Cohen and Co. is in the market with a $408 million cash-flow trust preferred CDO, ALESCO Preferred Funding XVII. The deal will be the 22nd trust preferred transaction completed by Cohen & Company Financial Management and its affiliates, but it might not be the most profitable. Market players speculate that the company might only break even, if not take a loss on the transaction, in a move they see as an effort to promote market liquidity.
"They are doing this transaction to create the impression of liquidity in a very dry market," said a CDO manager, who noted that though the transaction is expected to close at the current pricing, Cohen might take a loss on the deal because the collateral was bought at much tighter spreads before the summer mortgage mess.

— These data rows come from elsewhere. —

First-principles data

## Sn2NiCoIn2 (R3m), (11-20) in-plane biaxial strain of -0.8%
PET-MAD-S 1.6 (machine-learned potential) results
average volume per atom: 19 Å3/atom

## LaRbSe2 (R-3m)
PET-OMAD-S (machine-learned potential) results
average volume per atom: 33 Å3/atom
measured: volume 33.60 Å³/atom (153 K, diffraction)

## AuNi2Pd9 (P4/mmm), at p = 9 GPa
DFT (r2SCAN) results
remark: doubtful
average volume per atom: 14 Å3/atom

## Al5TaTi4 (P4/mmm), (001) in-plane biaxial strain of +0.8%
EAM (force field) results
average volume per atom: 18 Å3/atom

## Cd6S3SeTe2 (Cm)
PET-MAD-S 1.6 (machine-learned potential) results
average volume per atom: 29 Å3/atom

## CoCl3 (R-3)
rev-vdW-DF2 results
average volume per atom: 20 Å3/atom

## C6HBr2N3O6 (C2)
HSE06+D3(BJ) results
average volume per atom: 14 Å3/atom
measured: volume 14.61 Å³/atom (296 K, diffraction)

## CuPS3 (P42/mnm)
DFT-PBEsol results
average volume per atom: 20 Å3/atom

## IrRu9 (P-6m2)
DFT-PBEsol results
average volume per atom: 13 Å3/atom

## TaNb11 (Cmmm), at p = 9 GPa
GFN1-xTB (tight binding) results
average volume per atom: 18 Å3/atom

## Ga2TeS (P-3m1), +1.6% strain applied along the [1-100] axis
MACE-MPA-0+D3(BJ) (machine-learned potential) results
average volume per atom: 26 Å3/atom

## SnFe2BaO6 (P4/mmm)
DFT (r2SCAN) results
average volume per atom: 12 Å3/atom

## PbSi7C3Ge5 (R3m), at p = 12 GPa
DFT-PBEsol results
average volume per atom: 16 Å3/atom

## HgGeBi2 (I-42d), -0.8% strain applied along the [110] axis
DFT (r2SCAN) results
average volume per atom: 35 Å3/atom

## Pt3RuSr2Si4 (P-4m2)
hybrid DFT (HSE06) results
average volume per atom: 18 Å3/atom

## CaTaNO2 (P4mm)
DFT-PBEsol results
average volume per atom: 13 Å3/atom

## Ni3CoHf4Si4 (Pmm2)
DFT-PBEsol results
average volume per atom: 16 Å3/atom

## AlTi4N3 (P6_3/mmc), (0001) in-plane biaxial strain of -1.2%
GFN1-xTB (tight binding) results
average volume per atom: 10 Å3/atom
measured: unstrained AlTi4N3 (P63/mmc): volume 11.33 Å³/atom (diffraction)

## Ga3Ni4Mg (R-3m), at p = 8 GPa
DFT-PBEsol results
average volume per atom: 12 Å3/atom

## MoFe3 (Pm-3n)
DFT (r2SCAN) results
remark: doubtful
average volume per atom: 13 Å3/atom

## HgAg2Yb3Ge3 (Ima2)
DFT-PBEsol results
average volume per atom: 20 Å3/atom

## Ga3Y (Pm-3m)
MACE-MPA-0 (machine-learned potential) results
average volume per atom: 20 Å3/atom

## chalcopyrite TlCuTe2
DFT (r2SCAN) results
average volume per atom: 31 Å3/atom

## Y4N3 (R-3m)
DFT-PBEsol results
average volume per atom: 17 Å3/atom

Others agreed. "You can do the deal at a loss, or you can liquidate the collateral and have an even bigger loss. Sometimes that is the choice. It comes down to the lesser of the two evils," said another CDO manager, who thought it was likely the tranches could be sold at a lower spread than the official pricing.

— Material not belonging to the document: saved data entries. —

r2SCAN+rVV10 run on clean Ru(0001), tetrakis(tert-butoxo)hafnium adsorbed, surface cell area 1.57 nm² finished: minimum Hf(molecule)–Ru(surface) distance = 2.95 Å, minimum O(molecule)–Ru(surface) distance = 2.15 Å, max. Δd/d_0 of the molecule's Hf-O bonds on adsorption = 13 %, net Bader charge of the adsorbed molecule = -0.07 e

Calculated properties

Crystal  Symmetry  Case  Method  Result
Hg3Cd3SSe5  P3m1, trigonal  -  r²SCAN  bulk modulus 52 GPa
GaAl4As2Sb3  I-4m2, tetragonal  -1.5% biaxial strain parallel to (001), zero out-of-plane strain  DD-PBE0  computed smallest direct gap 1.460 eV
Computed values

[DFT (r2SCAN)] Ca6In2N (Fm-3m, cubic) (remark: elastically unstable): stiffness coefficient c11 = 30.9 GPa, stiffness coefficient c12 = 36.6 GPa, stiffness coefficient c44 = 33.0 GPa
[r2SCAN+U] Br6NaU (C2, monoclinic): hole mass along the b-axis = 2.2 m0, m*h (6° off [101]) = 2.4 m0, m*h (6° off [10−1]) = 22 m0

## ISbSr2 (No. 166)
HSE06 results
elastic constant C13: 13.65 GPa
elastic constant C33: 31.74 GPa
elastic constant C44: 12.32 GPa
Poisson's ratio (Hill average): 0.255
longitudinal speed of sound in a polycrystal: 3.061 km/s
transverse speed of sound in a polycrystal: 1.756 km/s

Pricing on the deal is at 95 basis points over the three month Libor for the $6 million A-2 tranche, 100 basis points over the three month Libor for the $44 million B tranche and 150 basis points over the three month Libor for the $42.5 million C-1 tranche, according to a report from JPMorgan. The $34.2 million D class of notes was at 275 bps over the three month Libor.
One CDO market participant noted that the deal looked thinly priced because of the problems in the housing market, which banks issuing these types of securities are exposed to. "Banks are facing subprime issues, and who knows how bad things are. In this market it is just not worth it," he said, adding that banks could stop paying the trust preferred security, and it would not be an event of default.

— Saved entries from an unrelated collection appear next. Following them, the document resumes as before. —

Simulation summary

Formula & Functional & Remark & (-2/0) CTL above the VBM [eV] & (-2/0) CTL below the CBM [eV] & Fermi-level position of the 0/-2 charge-state transition, with the vacuum level as zero [eV] \\
\hline
Sn vacancy in free-standing puckered monolayer SnS & dielectric-dependent range-separated hybrid r²SCAN & such values missed their lab check & 1.53 & 1.55 & -4.14 \\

DFT results

[rev-vdW-DF2] BI3 adsorbed on Mo(110) precovered with 23.2 B per nm², 1.12 nm² cell (remark: an adsorbed state may be short-lived): shortest adsorbate-to-substrate I–B bond distance = 2.32 Å, shortest bond between an B atom of the adsorbate and an B atom of the surface = 1.72 Å, maximum I–B bond distance in the adsorbate = 2.56 Å
[r2SCAN+rVV10] SiH(NMe2)3 adsorbed on dried amorphous SiO2, with strained, exposed Si and 1.4 free OH per nm², adsorbed without dissociation, 0.69/nm² (remark: one small patch, and a learned potential made the glass; the surface is metastable, as it has a lower form; at best metastable, as a reacted form is lower in r2SCAN+rVV10): net QTAIM charge of the adsorbate = 0.10 e, adsorption-induced change in vacuum level, ΔE_vac = -1.28 eV
[r2SCAN+rVV10] perovskite BaTiO3, (111) film at -2% biaxial strain, space group R3m, pseudocubic axes a ≤ b ≤ c (remark: not checked against measurements; the cell is polar, so this may be a frozen ferroelectric's response): ionic polarization calculated from formal charges = 19.6 μC/cm²
[ωB97M-V//ωB97X-D3(BJ)] gas-phase ion-pair formation e⁻ + GeMe3(NC4H8) → GeMe3⁻ + NC4H8⁺ (rearranged) + e⁻, ligand: pyrrolidino (remark: not checked against measurements): thermochemical threshold at 0 K = 7.19 eV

Calculated properties

Calculations on orthorhombic ordered Cd0.5Zn0.5S0.75Se0.25 [No. 35] with r2SCAN0 yield a computed band gap of 3.2 eV. With HSE06+D3(BJ), we obtain for monoclinic InSiTe2S [No. 5] (pressure: 1 GPa) a computed band gap of 0.9 eV. With HSE06 hybrid DFT, we obtain for orthorhombic Na3InP2 [No. 72] (-3% biaxial (001) strain at constant perpendicular cell length) a computed band gap of 1.7 eV. Experiment gives unstrained Na3InP2 (P21/c) a band gap of 1.37 eV (powder, UV-Vis reflectance). With PBEsol+D3, we obtain for Cd2SnGeAs4 [I-4] a computed band gap of 0.0 eV. With HSE06 hybrid DFT, we obtain for Sc2AsTe [R3m] a computed band gap of 0.0 eV. Calculations on trigonal In6NP2As3 [No. 156] (-1% isotropic strain within the (0001) plane) with HSE06 hybrid DFT yield a computed band gap of 0.0 eV. Calculations on cubic HfPtCu4 [No. 216] with sX-LDA yield a computed band gap of 0.0 eV. With DFT (PBEsol), we obtain for hexagonal lithium peroxide (+0.8% isotropic strain within the (0001) plane) a computed band gap of 2.1 eV. As measured, unstrained LiO (P63/mmc) has an optical gap of 3.0 eV (powder, 295 K, UV/Vis diffuse reflectance).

Indeed, banks are taking a big hit in third-quarter results as a result of their subprime exposure. Merrill Lynch announced a write down of $7.9 billion in CDOs and U.S. subprime mortgages last week, in addition to an overall net loss of $2.3 billion for the third quarter (see Whispers pg. 6). "Mortgage-related losses including subprime, Alt-A, prime and home equity lines of credit will continue to rise as home prices decline, and banks will continue to bear the brunt of those losses," Chris Flanagan, head of global structured finance at JPMorgan, said on a conference call last week.
Back To Basics
The ALESCO transaction will issue $408 million of floating-rate notes, hybrid-rate notes and preferred shares, according to a Derivative Fitch presale report. Proceeds from the sale of these notes will be invested in a $400 million portfolio primarily consisting of trust-preferred securities and subordinated notes issued by banks and thrifts. In addition, a small portion of the portfolio is expected to be composed of subordinated notes issued by derivative product companies (DPCs), Fitch said. The structure is generally the same as Cohen's previous trust preferred CDOs but with slightly more credit enhancement and 100% bank securities, whereas the previous transactions had buckets for insurance, Fitch noted.
At closing, the portfolio is expected to be 87% ramped with a four-year substitution period, during which the collateral manager may reinvest principal proceeds from the sale of defaulted, credit risk and equity securities in substitute collateral, Fitch said.
In addition, the co-issuers will hedge the unmatched exposure between hybrid and fixed-rate assets on the one hand and floating-rate note obligations on the other with an interest rate swap with a notional amount of $30 million for the first five years, which will then be reduced to $4.8 million for the next five years, according to Fitch. The fixed-strike rate is expected to be set at 5.03%.
Cohen and Co. declined to comment on the fund, citing the quiet period they are currently in.